(Continuous) Data Examination

Data Examination #

Demo

  • Dataset: This use case considers a corpus of 59,989 documents from a historical literary collection: Text Creation Partnership (TCP) transcriptions of the Early English Books Online (EEBO). The data counts the 500 most common English words in each document. For the experiment, we took a random sample of 2500 documents, and held out 30% using stratified sampling.

  • Classifiers: We construct classifiers that determine whether a document is written after 1642 based on the 500 most common words in the corpus. We constructed random forest (RF) and logistic regression classifiers (LR), with and without applying corrections for class skew.

  • Walkthrough: While ground truth is known, effective classifiers can help understand how word usage changed at this critical date that marks the beginning of the English Civil War. The collection is skewed (only 25% of the documents were written before 1642). Therefore, we prefer MCC as a correctness metric.

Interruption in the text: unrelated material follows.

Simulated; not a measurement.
{"property": "formation energy and charge levels of a defect in a 2D semiconductor or insulator", "host": "monolayer WSSe (Janus 2H)", "formula": "WSSe", "defect": "a vacancy on a site of W", "symbol": "v_W", "series": ["Atoms on a site of W, in monolayer WSSe, with what is put in changing", "Monolayers with a vacancy on the site of a cation, with the host changing"], "method": "Plane-wave PAW DFT in our DFT code, on a free-standing monolayer that repeats only in its plane, with no symmetry and no vibrations. r²SCAN+rVV10 made 102 rough relaxations in a cell of 48 sites at one k-point, from different sites, remade bonds, random moves and net spins, and from the lowest neutral shapes among 120 relaxations in the learned potential PET-MAD and in another. r²SCAN+rVV10 relaxed the lowest few at each charge in the main cell of 108 sites at Γ, and HSE06, which has no dispersion here, relaxed the lowest few of those, and each charge's shape at the next. r²SCAN+rVV10 also tried HSE06's lowest. rev-vdW-DF2 relaxed only r²SCAN+rVV10's lowest, or failing that HSE06's. Each of these three functionals has its own lattice, which is held. Forces were brought under 0.025 eV/Å. The charges from −2 to +2 were tried. The screened hybrid is a single point on HSE06's structure. It is r²SCAN with a share of exact exchange that follows the sheet's calculated screening, from 7% at short range to 100% at long range. Spin–orbit coupling is only in the values that name it, which are single points with any moment along the normal. Each listed charge's lowest state in the main cell was tested by our DFT code's search for lower electronic states. A charged cell is corrected to a lone defect by our own form of the dielectric-slab correction (after Komsa and others, Phys. Rev. X 4, 031044), with r²SCAN+rVV10's static polarisabilities and the far atoms' potentials.", "lab_check_and_known_error": "This kind missed its lab check for levels, sites and ionisation energies, and passed it for the type of doping. The levels were measured by tunnelling in Mo and W dichalcogenides on substrates, while these sheets are free, and are themselves uncertain by 0.1 to 0.35 eV. With spin–orbit shifts added, HSE06's one-electron levels missed 21 measured depths by 0.30 eV on average (14% of the gap, against a mark of 10%), mostly by being shallower, and ordered 87% of clearly different pairs rightly. Its charge transition levels missed 12 by 0.29 eV (15%), the screened hybrid's by 0.27 (14%), and both ordered only 55% rightly. HSE06 had the measured type of doping in 24 of 26 cases, and the site, shape or spin in 10 of 14, some of them measured on thicker crystals, and two hosts' ionisation energies missed by 3% on average. Before doubtful measurements were set aside those were 25 of 29, 10 of 15 and, for three hosts, 6%. No formation energy was checked against a measurement. In r²SCAN+rVV10, and mostly in Mo and W dichalcogenides, a cell about twice as large moved formation energies and levels by 0.02 eV on average (under 1% of the mean energy or gap), though a shallow carrier's can move by 0.2. In that functional VASP repeated 49 formation energies to 0.02 eV on average (0.7% of their mean size), and 99 levels to under 0.01 eV (0.3% of the gap). In 59 cases from across this kind, a search with three times the starts found an HSE06 state that was over 0.1 eV lower (4% of a typical gap) at 10 of 195 charges, by up to 0.85 eV, though at none in a Mo or W dichalcogenide.", "definitions": "A defect counts as named while its guests stay near their sites and no other atom leaves its own by most of a bond. Other defects of the same atoms, such as swaps, weren't searched in full. Charge transition levels are thermodynamic, between the lowest shapes and spins found at each charge, and include the weakly screened energy of charging a sheet in vacuum. Of the band gaps, only the screened hybrid's and G₀W₀'s have that energy too, so a level just beyond another method's edge (a negative depth) can be inside a free sheet's gap. The screened hybrid's depths can be a few tenths of an eV too large, as its gap is mostly wider than G₀W₀'s and lacks spin–orbit coupling. A substrate or a dielectric would narrow the gap, and make donors and acceptors shallower. A carrier spreads over the cell if its mean weight on the outer half of 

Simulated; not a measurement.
{"material": "amorphous SiO₂/largely crystalline HfO₂ with an oxide layer of 50% In and 50% Nb, at 10.9×10¹⁴ cations/cm²", "family": "thinner and thicker dipole layers between amorphous silica and largely crystalline hafnia", "design": {"dopant": "Nb", "codopant": "In", "share": 50, "cations": 12}, "added_cations_1e14_per_cm2": {"In": 5.44, "Nb": 5.44}, "method": "Learned potentials made this structure. NEP89 quenched the two films, and PET-MAD relaxed them, and then, with every mass set to 25 u, melted the middle of the stack at 5000 K, held it at 3200 K for 4.5 ps, cooled it to 1400 K in 9 ps and then to 100 K, and relaxed it. r²SCAN at 500 eV (PAW, Γ point, dipole correction) then relaxed it for up to 12 steps, towards 0.12 eV/Å. Atoms tagged 0 stayed where the potentials put them, and those tagged 2 moved as one body. The undoped stacks' and crystalline oxides' values were calculated beforehand in the DFT code, with the same PAW files. A threshold shift is the vacuum step of a blank, which is the same stack with a layer of HfO₂, less this stack's. The blank's layer has as many cations as this one. What HSE06 adds to the blank is taken from a blank with eight. No cell was tested for whether bonds still join the silica to the hafnia.", "check_against_measurements": "At this dose the method failed its check. With La, Al and Y, mean shifts from the blank were 0.37 V off, where predicting no shift gives 0.29, though the three came out in the measured order. From the stack with no layer, which wasn't the check's zero, they were 0.20 V off. The measured values were interpolated or scaled from other doses, and the other elements and quantities are unchecked at this one. No measured shift was compared for In. No measured shift was compared for Nb.", "limits": "There is no silicon channel, gate metal or fixed charge, and the layer was put at the interface by hand. The potentials have no explicit long-range electrostatics. PET-MAD's energies favour large dipoles more than r²SCAN's do, so it probably exaggerates differences between layers. The slab's free faces can set its gap. The melt's height is fixed by an assumed volume for each oxide, which the added thickness mostly repeats.", "note": "This is one small glass. Its step scatters from glass to glass by 0.6 to 1.2 V, depending on the layer, so only the mean of many is a prediction. A state's shares are as the DFT code divides it among the atoms, and another division would give other shares.", "zero_of_the_shifts": "The blank only adds HfO₂ to HfO₂, which should shift nothing, yet its vacuum step lies 0.41 ± 0.05 V from that of the stack with no layer, for an unknown cause. So the zero of these shifts is unsure by about that much, and those from the blank were mostly more negative than the measured ones. This layer's mean shift is negative from the blank and positive from the stack with no layer, so the calculation doesn't show which way it moves a threshold.", "threshold_shift_of_all_cells_V": {"mean": -0.185, "standard_error": 0.071, "cells": 127, "mean_from_the_stack_with_no_layer": 0.226}, "r2SCAN": {"vacuum_step_hafnia_less_silica_eV": -1.746, "slab_gap_eV": 2.275, "highest_filled_state_shares": {"Si": 0.01, "O": 0.95, "Hf": 0.0, "Nb": 0.0, "In": 0.04}, "lowest_empty_state_shares": {"Si": 0.0, "O": 0.32, "Hf": 0.05, "Nb": 0.63, "In": 0.0}, "threshold_shift_V": 0.398, "largest_force_left_eV_per_angstrom": 0.07, "dopants": {"In": {"effective_coordination_number": 4.46, "oxygen_bond_angstrom": 2.1, "share_of_its_oxygens_on_Si": 0.29, "share_of_its_oxygens_on_Hf": 0.33}, "Nb": {"effective_coordination_number": 4.7, "oxygen_bond_angstrom": 1.914, "share_of_its_oxygens_on_Si": 0.12, "share_of_its_oxygens_on_Hf": 0.48}}, "Si_O_Si_bridges": 44, "oxygens_on_one_Si": 8, "O_O_bonds": 0}, "structure_from_the_learned_potentials": {"cell_angstrom": [10.5, 10.5, 31.0], "elements": "Si O Si Si Si O O O O Si O O Si O O O O O Si O O Si O O Si Si O Si O Si O O O O Si O O Si O Si O O O Si Si O Si Si Si O Si O O O Si O O O O O O O O Si O O O O O Si O O O Hf Hf Hf Hf Hf Hf O Hf O Hf O O O O O Hf Hf O O O O Hf O O O Hf O O O O O Hf O O O O Hf Hf Hf Hf O O O O O O O O Hf O Hf O O O Hf O O O O Hf O O O O Hf O Hf O O Hf O Nb O In O In O O Nb O In O O O O Nb O O O O O Nb O O O O O Nb O In O O In O O Nb In", "tags": "111101100011101111100011001001100010010001111001001111000110010000110111121221211111212122211222211112121211212212112211112112211122112222221222111111111111111111111111111111111111", "positions_angstrom": [[8.78, 8.625, 11.43], [9.482, 10.02, 11.739], [6.509, 8.107, 13.009], [2.288, 7.295, 9.675], [8.864, 7.868, 6.511], [10.197, 2.101, 12.003], [1.579, 6.004, 10.381], [5.533, 2.681, 6.848], [7.373, 4.471, 6.208], [2.384, 2.802, 9.064], [3.107, 7.673, 15.476], [9.317, 4.059, 10.501], [4.98, 5.667, 11.995], [10.433, 10.126, 8.739], [4.017, 9.962, 10.651], [8.818, 1.272, 9.947], [9.614, 7.606, 10.445], [3.405, 1.837, 9.846], [8.225, 7.418, 9.536], [9.747, 3.645, 5.559], [7.304, 3.575, 8.652], [9.928, 2.061, 5.94], [7.904, 4.198, 19.435], [6.391, 7.578, 14.529], [4.35, 5.27, 8.968], [6.373, 3.944, 7.359], [2.305, 8.288, 10.967], [0.784, 9.171, 7.727], [3.167, 4.187, 8.849], [1.786, 5.728, 11.971], [1.006, 4.296, 12.176], [6.188, 0.344, 5.83], [8.029, 0.079, 7.675], [1.421, 7.861, 8.412], [0.158, 3.405, 11.131], [2.064, 2.247, 7.6], [4.922, 0.519, 8.182], [6.17, 0.765, 12.191], [10.311, 8.581, 6.59], [8.949, 4.845, 6.341], [3.718, 6.763, 9.048], [1.528, 9.739, 14.927], [6.306, 9.699, 12.728], [8.493, 4.541, 9.209], [4.55, 0.708, 9.771], [1.906, 10.106, 7.044], [2.13, 1.106, 6.467], [9.012, 1.068, 11.554], [5.07, 1.144, 6.682], [5.334, 5.141, 7.7], [2.901, 9.582, 11.788], [3.536, 9.149, 13.286], [5.873, 1.078, 10.623], [7.737, 5.901, 9.676], [7.746, 10.481, 6.069], [3.649, 1.097, 5.884], [9.071, 6.394, 5.836], [5.068, 5.08, 10.454], [5.801, 4.849, 13.126], [9.815, 1.931, 7.568], [0.899, 1.515, 5.469], [5.13, 1.433, 13.208], [9.45, 4.824, 7.898], [9.256, 0.728, 8.507], [8.181, 7.773, 7.996], [7.981, 8.925, 5.629], [3.358, 5.682, 12.354], [7.656, 1.406, 12.325], [8.751, 1.072, 5.352], [3.016, 9.194, 14.85], [7.484, 8.622, 10.375], [1.031, 2.942, 9.879], [1.793, 0.981, 21.901], [7.023, 9.108, 25.219], [5.121, 7.539, 19.747], [8.773, 6.524, 24.12], [5.271, 1.273, 24.117], [3.562, 4.859, 21.561], [5.271, 6.522, 24.121], [0.974, 6.743, 12.976], [7.059, 5.047, 21.424], [10.5, 3.538, 19.918], [7.155, 0.012, 18.118], [7.949, 2.009, 17.948], [1.77, 10.403, 25.588], [3.447, 3.285, 20.183], [0.026, 5.116, 23.641], [1.792, 6.218, 22.0], [0.022, 9.111, 25.22], [1.771, 6.523, 24.124], [0.019, 10.365, 23.636], [10.412, 1.037, 20.034], [1.708, 3.726, 21.755], [3.52, 10.36, 23.634], [0.022, 3.859, 25.222], [7.023, 2.386, 23.83], [1.77, 2.709, 25.645], [5.266, 6.094, 21.994], [8.795, 7.629, 20.273], [5.184, 1.142, 18.146], [8.706, 3.704, 21.779], [8.773, 7.96, 25.647], [0.006, 6.228, 20.121], [5.271, 10.401, 25.59], [7.066, 10.204, 21.503], [0.023, 7.641, 23.83], [6.926, 6.639, 20.046], [5.887, 2.801, 15.909], [8.77, 10.402, 25.594], [3.518, 10.042, 21.535], [8.773, 1.273, 24.119], [3.522, 9.109, 25.218], [0.018, 10.149, 21.515], [1.772, 7.963, 25.648], [5.129, 0.998, 21.868], [8.737, 6.278, 21.945], [7.024, 10.359, 23.634], [3.521, 7.635, 23.832], [5.328, 8.959, 21.323], [9.486, 0.788, 14.203], [3.319, 8.817, 19.715], [8.799, 2.393, 20.222], [0.022, 2.393, 23.827], [1.598, 2.298, 20.211], [8.798, 9.002, 21.829], [7.023, 7.636, 23.831], [8.769, 5.151, 25.591], [1.722, 7.442, 20.332], [8.74, 1.037, 21.942], [10.243, 3.919, 17.113], [5.272, 2.709, 25.644], [3.518, 5.108, 23.638], [10.492, 4.826, 21.572], [5.588, 3.592, 21.332], [7.02, 5.11, 23.636], [3.521, 2.386, 23.83], [5.27, 5.15, 25.594], [3.521, 3.858, 25.221], [8.774, 2.71, 25.647], [1.769, 1.275, 24.116], [4.505, 6.771, 17.826], [5.272, 7.96, 25.644], [7.022, 3.857, 25.219], [1.772, 5.152, 25.6], [2.96, 6.465, 16.934], [1.79, 8.925, 21.773], [0.953, 0.891, 13.79], [9.927, 8.085, 15.582], [0.138, 8.732, 17.674], [6.869, 10.384, 16.083], [3.436, 0.808, 19.854], [6.724, 3.355, 17.427], [3.05, 4.582, 16.851], [5.405, 0.952, 15.124], [1.105, 5.698, 15.714], [5.39, 9.122, 18.339], [3.491, 6.277, 20.13], [9.066, 7.293, 18.221], [5.014, 2.208, 20.039], [3.963, 10.138, 15.911], [1.552, 2.424, 15.148], [7.581, 9.276, 19.704], [6.939, 1.248, 20.079], [0.095, 8.786, 19.904], [3.743, 10.168, 18.148], [1.86, 2.368, 18.127], [9.048, 10.03, 17.46], [5.586, 7.203, 12.016], [9.011, 5.515, 14.369], [8.187, 7.941, 12.778], [10.469, 6.566, 14.588], [1.657, 7.152, 18.122], [9.17, 5.292, 18.113], [5.444, 3.608, 18.731], [1.877, 0.269, 12.076], [6.936, 5.577, 14.657], [1.996, 9.888, 17.733], [7.398, 4.979, 16.677], [1.47, 3.43, 16.664], [8.779, 9.9, 15.376]]}, "structure_after_r2SCAN": {"cell_angstrom": [10.5, 10.5, 31.0], "elements": "Si O Si Si Si O O O O Si O O Si O O O O O Si O O Si O O Si Si O Si O Si O O O O Si O O Si O Si O O O Si Si O Si Si Si O Si O O O Si O O O O O O O O Si O O O O O Si O O O Hf Hf Hf Hf Hf Hf O Hf O Hf O O O O O Hf Hf O O O O Hf O O O Hf O O O O O Hf O O O O Hf Hf Hf Hf O O O O O O O O Hf O Hf O O O Hf O O O O Hf O O O O Hf O Hf O O Hf O Nb O In O In O O Nb O In O O O O Nb O O O O O Nb O O O O O Nb O In O O In O O Nb In", "tags": "111101100011101111100011001001100010010001111001001111000110010000110111121221211111212122211222211112121211212212112211112112211122112222221222111111111111111111111111111111111111", "positions_angstrom": [[8.82, 8.641, 11.344], [9.46, 10.061, 11.65], [6.555, 8.068, 12.873], [2.266, 7.241, 9.632], [8.864, 7.868, 6.511], [10.122, 2.071, 12.025], [1.536, 5.929, 10.269], [5.533, 2.681, 6.848], [7.373, 4.471, 6.208], [2.384, 2.802, 9.064], [3.011, 7.272, 15.234], [9.326, 4.033, 10.494], [4.911, 5.63, 11.951], [10.433, 10.126, 8.739], [3.956, 9.925, 10.581], [8.764, 1.306, 9.913], [9.644, 7.624, 10.367], [3.411, 1.844, 9.852], [8.228, 7.391, 9.515], [9.747, 3.645, 5.559], [7.304, 3.575, 8.652], [9.928, 2.061, 5.94], [7.484, 3.85, 19.095], [6.569, 7.614, 14.443], [4.35, 5.27, 8.968], [6.373, 3.944, 7.359], [2.278, 8.201, 10.925], [0.784, 9.171, 7.727], [3.167, 4.187, 8.849], [1.728, 5.698, 11.865], [1.01, 4.253, 12.15], [6.188, 0.344, 5.83], [8.029, 0.079, 7.675], [1.421, 7.861, 8.412], [0.145, 3.344, 11.139], [2.064, 2.247, 7.6], [4.922, 0.519, 8.182], [6.122, 0.724, 12.138], [10.311, 8.581, 6.59], [8.949, 4.845, 6.341], [3.718, 6.763, 9.048], [1.233, 9.089, 14.56], [6.33, 9.654, 12.652], [8.502, 4.524, 9.207], [4.522, 0.689, 9.749], [1.906, 10.106, 7.044], [2.13, 1.106, 6.467], [8.923, 1.099, 11.51], [5.07, 1.144, 6.682], [5.334, 5.141, 7.7], [2.858, 9.503, 11.715], [3.519, 8.977, 13.165], [5.875, 1.003, 10.564], [7.749, 5.882, 9.698], [7.746, 10.481, 6.069], [3.649, 1.097, 5.884], [9.071, 6.394, 5.836], [5.071, 5.045, 10.432], [5.638, 4.798, 13.12], [9.815, 1.931, 7.568], [0.899, 1.515, 5.469], [4.952, 1.31, 13.042], [9.45, 4.824, 7.898], [9.256, 0.728, 8.507], [8.181, 7.773, 7.996], [7.981, 8.925, 5.629], [3.297, 5.72, 12.263], [7.581, 1.42, 12.307], [8.751, 1.072, 5.352], [2.785, 8.775, 14.623], [7.483, 8.596, 10.352], [1.028, 2.88, 9.893], [1.262, 0.554, 21.538], [6.492, 8.689, 24.84], [4.598, 7.074, 19.51], [8.242, 6.105, 23.741], [4.739, 0.854, 23.738], [3.072, 4.392, 21.19], [4.74, 6.103, 23.742], [0.846, 6.725, 12.771], [6.558, 4.616, 21.045], [9.992, 3.108, 19.536], [6.648, -0.375, 17.796], [7.504, 1.634, 17.713], [1.238, 9.984, 25.209], [2.931, 2.858, 19.783], [-0.505, 4.697, 23.262], [1.227, 5.795, 21.641], [-0.509, 8.692, 24.84], [1.24, 6.104, 23.745], [-0.513, 9.946, 23.256], [9.896, 0.603, 19.665], [1.202, 3.295, 21.38], [2.988, 9.941, 23.254], [-0.509, 3.44, 24.842], [6.492, 1.966, 23.45], [1.238, 2.29, 25.266], [4.742, 5.747, 21.584], [8.258, 7.216, 19.893], [4.6, 0.774, 17.855], [8.183, 3.268, 21.42], [8.242, 7.541, 25.268], [-0.474, 5.749, 19.708], [4.74, 9.982, 25.211], [6.566, 9.772, 21.149], [-0.508, 7.222, 23.45], [6.429, 6.221, 19.697], [5.479, 2.572, 15.737], [8.238, 9.983, 25.215], [2.978, 9.607, 21.186], [8.242, 0.854, 23.74], [2.991, 8.69, 24.839], [-0.502, 9.715, 21.155], [1.24, 7.544, 25.269], [4.572, 0.628, 21.496], [8.246, 5.849, 21.561], [6.492, 9.94, 23.255], [2.99, 7.216, 23.453], [4.817, 8.579, 21.02], [9.193, 0.327, 14.263], [2.813, 8.361, 19.419], [8.292, 1.953, 19.845], [-0.51, 1.974, 23.448], [1.084, 1.865, 19.844], [8.288, 8.567, 21.486], [6.491, 7.216, 23.451], [8.237, 4.732, 25.212], [1.215, 7.01, 19.986], [8.23, 0.609, 21.568], [9.9, 3.574, 16.681], [4.74, 2.29, 25.265], [2.987, 4.689, 23.259], [9.977, 4.389, 21.209], [5.013, 3.235, 21.021], [6.488, 4.69, 23.257], [2.99, 1.967, 23.451], [4.738, 4.731, 25.214], [2.989, 3.438, 24.842], [8.242, 2.291, 25.268], [1.238, 0.856, 23.737], [4.141, 6.316, 17.6], [4.741, 7.541, 25.265], [6.491, 3.438, 24.84], [1.24, 4.733, 25.221], [2.608, 6.043, 16.66], [1.264, 8.496, 21.442], [0.608, 0.392, 13.706], [9.575, 7.694, 15.375], [-0.348, 8.375, 17.36], [6.332, 10.135, 15.809], [2.895, 0.374, 19.53], [6.393, 3.101, 17.209], [2.695, 4.154, 16.659], [4.869, 0.771, 14.963], [0.901, 5.366, 15.361], [4.879, 8.736, 18.068], [2.948, 5.806, 19.788], [8.619, 6.892, 17.892], [4.482, 1.759, 19.704], [3.512, 9.845, 15.718], [1.373, 1.98, 14.88], [7.072, 8.859, 19.376], [6.404, 0.83, 19.755], [-0.402, 8.351, 19.569], [3.248, 9.749, 17.839], [1.389, 1.923, 17.793], [8.469, 9.577, 17.152], [5.606, 7.135, 11.974], [8.844, 5.271, 13.956], [8.245, 7.929, 12.687], [10.274, 6.335, 14.299], [1.258, 6.73, 17.774], [8.952, 4.891, 17.872], [5.065, 3.19, 18.48], [1.809, 0.143, 12.057], [6.871, 5.488, 14.558], [1.492, 9.467, 17.434], [7.14, 4.712, 16.462], [1.138, 3.03, 16.34], [8.142, 9.346, 15.052]]}, "run_times": ["melt and quench of 2 cells with the learned potential PET-MAD, 64 runs (180 atoms): 2,372 to 5,645 s each on 4 vCPUs (AMD EPYC, Intel Xeon).", "r²SCAN relaxation, 128 runs (180 atoms): 135 to 1,018 s each on 16 vCPUs (AMD EPYC, Intel Xeon).", "HSE06 single point, 4 runs (180 atoms): 771 to 895 s each on 16 vCPUs (AMD EPYC)."]}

    Based on Performance Overall view, the random forest classifiers achieve worse performance with the default (.5) threshold on the test set.

    cdata-1.png

    Since we prefer to using MCC as correctness metric, we need to set classifiers' thresholds based on their MCC values. Using the Bandwidth Assessment view we can choose the threshold that optimizes MCC for each classifier.

    cdata-2.png

    Based on our findings in Bandwidth Assessment view, we set all classifiers' thresholds as .7 (the following graph shows the how MCC changes with threhsold of classifier rf).

    cdata-3.png

    Now, we can tell that after choosing the threshold that achieves the highest MCC for each classifier, the RF classifiers have the best performance across metrics.

    cdata-4.png

    However, this optimized performance may be specific to the test set. To provide a check against overfitting, we use CBoxer’s bootstrap sampling feature to create 10 new testing sets from the original (the following graph shows how to use Instance Sampling panel to create samples) and see that the results do not change. While the precise values of threshold and metrics may change, in all cases, RF beats LR.

    cdata-5.png

    A question is whether performance near the boundary is different than documents written farther from the critical date. We can select the time periods before and after the critical date by using Histogram view

    cdata-6.png

    Then under the ‘original distribution’ mode of the Performance Confidence view, we can see that the scores are generally closer to the threshold. Both before and after the boundary seem to be problematic which suggests that language was in flux before the English civil war.

    cdata-7.png

    Another question is whether the length of documents has any connection to the certainty of a prediction. Using a Histogram view, Let’s select the shortest and longest documents. Then we can view the distribution over Performance Confidence view.

    cdata-9.png

    We can see that long documents are disproportionately given confident scores, while the shortest documents (less than 150 words) score in the center (less confident predictions).

    cdata-8.png